3 thoughts on “Revolutionary Religion

  1. If I may, a couple of clarifications concerning this post. First, the 2015 study you mention comes from the Pew Research Center, not the “Demographic Institute”, an agency that I could not find in a brief Google search. The paper was published in Demographic Research (DR), a peer-reviewed journal published by the Max Planck Institute for Demographic Research. The journal ranks 13th out of the top 75 journals publishing studies that include demographic components. Second, the lead author of the paper, Conrad Hackett, holds the position of Demographer at the Pew Research Center. As an aside, he has a reasonably impressive CV. His co-authors are academics or institute staff from reasonably prestigious institutions including Lund University in Sweden, Boston University and Columbia University. I think its safe to say that the study is of high quality. Also, as I skimmed through it, I found it largely neutral in its interpretations and its conclusions with respect to any given religion. The point is that, contrary to the M&A (M&G?) charge you mention, the paper came from the Pew Institute although it involved input from authors with other affiliations.

    The publication that you refer to as a “retitling” by the Pew Institute of the DR publication really is a derivative analysis using the parameters identified for the trends cited in that first paper. Moreover, it was, in fact, co-authored by Conrad Hackett, lead author of the original paper. So the Pew Institute did not take the information from this first paper and “rebrand” it. Rather the lead author of the first paper took the information and used it in a further analysis. This second paper builds on a body of studies that indicate that Islam is, if not the fastest, certainly one of the fastest growing religions and is projected to remain so for several decades to come. I think that this is an accepted demographic trend. The purpose of the paper is to place this rapid increase in Islam into the context of the parameters for changes in the sizes of religiously affiliated and unaffiliated populations identified and described in the DR paper.

    I see nothing inflammatory about the second publication. The authors note that, according to their previous study, the parameters driving Islam’s growth “ultimately involves simple demographics.” In their paper they present two pieces of data to support their hypothesis that such factors weigh heavily. “Why Muslims are the world’s fastest-growing religious group” seems to me to be an accurate description of the purpose and content of the paper. The way I look at it, the first paper identified factors leading to general trends and the second paper asked whether these factors could account for a specific trend.
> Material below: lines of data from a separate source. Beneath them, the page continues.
A fitted model's guesses.

formula & functional & remark & result \\
\hline
Ba0.5Ca0.5TiO3/PbTiO3 on Sr0.5Pb0.5SnO3(001) & an ML model of a dielectric-dependent hybrid with spin–orbit coupling & this method failed a lab check & Ev(Ba₀.₅Ca₀.₅TiO₃) - Ev(PbTiO₃) -0.85 eV \\
LaScO3/Ba0.5Pb0.5Zr0.75Hf0.25O3 on SrZrO3(001) & an ML model of a dielectric-dependent hybrid with spin–orbit coupling & this method failed a lab check & Ev(LaScO₃) - Ev(Ba₀.₅Pb₀.₅Zr₀.₇₅Hf₀.₂₅O₃) -0.43 eV \\
BiGaO₃/LaGaO₃ heterojunction, strained to AgNbO₃ (001) & an ML model of a dielectric-dependent hybrid with spin–orbit coupling & this method failed a lab check & Ev(BiGaO₃) - Ev(LaGaO₃) 0.99 eV \\
PbTi₀.₇₅Hf₀.₂₅O₃/PbTiO₃ heterojunction, strained to BaTiO₃ (001) & an ML model of a dielectric-dependent hybrid with spin–orbit coupling & this method failed a lab check & Ev(PbHf₀.₂₅Ti₀.₇₅O₃) - Ev(PbTiO₃) -0.13 eV \\
KTaO₃/LaScO₃ heterojunction, strained to BaSn₀.₂₅Ge₀.₇₅O₃ (001) & an ML model of a dielectric-dependent hybrid with spin–orbit coupling & this method failed a lab check & Ev(KTaO₃) - Ev(LaScO₃) -0.13 eV \\
β-Al1.25Ga0.75O3/β-Al1.5Ga0.5O3 on β-Al1.25In0.25Ga0.5O3(001) & an ML model of a dielectric-dependent hybrid with spin–orbit coupling & this method failed a lab check & Ev(β-Al₁.₂₅Ga₀.₇₅O₃) - Ev(β-Al₁.₅Ga₀.₅O₃) 0.09 eV \\
β-Al1.25In0.25Ga0.5O3/β-Al0.75In0.25GaO3 on β-Al1.25Ga0.75O3(−201) & an ML model of a dielectric-dependent hybrid with spin–orbit coupling & this method failed a lab check & Ev(β-Al₁.₂₅In₀.₂₅Ga₀.₅O₃) - Ev(β-Al₀.₇₅In₀.₂₅GaO₃) -0.17 eV \\
β-Ga₀.₅Al₁.₅O₃/β-Ga₂O₃ heterojunction, strained to β-Al₀.₂₅In₀.₂₅Ga₁.₅O₃ (001) & an ML model of a dielectric-dependent hybrid with spin–orbit coupling & this method failed a lab check & Ev(β-Al₁.₅Ga₀.₅O₃) - Ev(β-Ga₂O₃) -0.26 eV \\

Further, it’s hard to see how this second paper, as you quote from Nechama Brodie, “looked at it (the first paper) from an angle differently from what the original designers intended” given that both papers came from the Pew Institute and share the same senior author. Looks to me as though Brodie did not do his homework; clearly he failed to realize that the source and authors of the two papers are the same. I’d like to think that you did not intend to perpetuate this mistake.

  2. Although there are things both beautiful and terrible about most religions, I view them as vestiges of our primitive selves.

  3. Thanks, Steve, for discovering this. “Retitling” I feel is still a correct characterization as the original papers mission was not to determine if there was or was not a dominant religious trend, and it’s reasonable to presume at least some of the authors would not have wished to participate in a project with that focus, precisely because it carries the mean implications that Brodie recognized.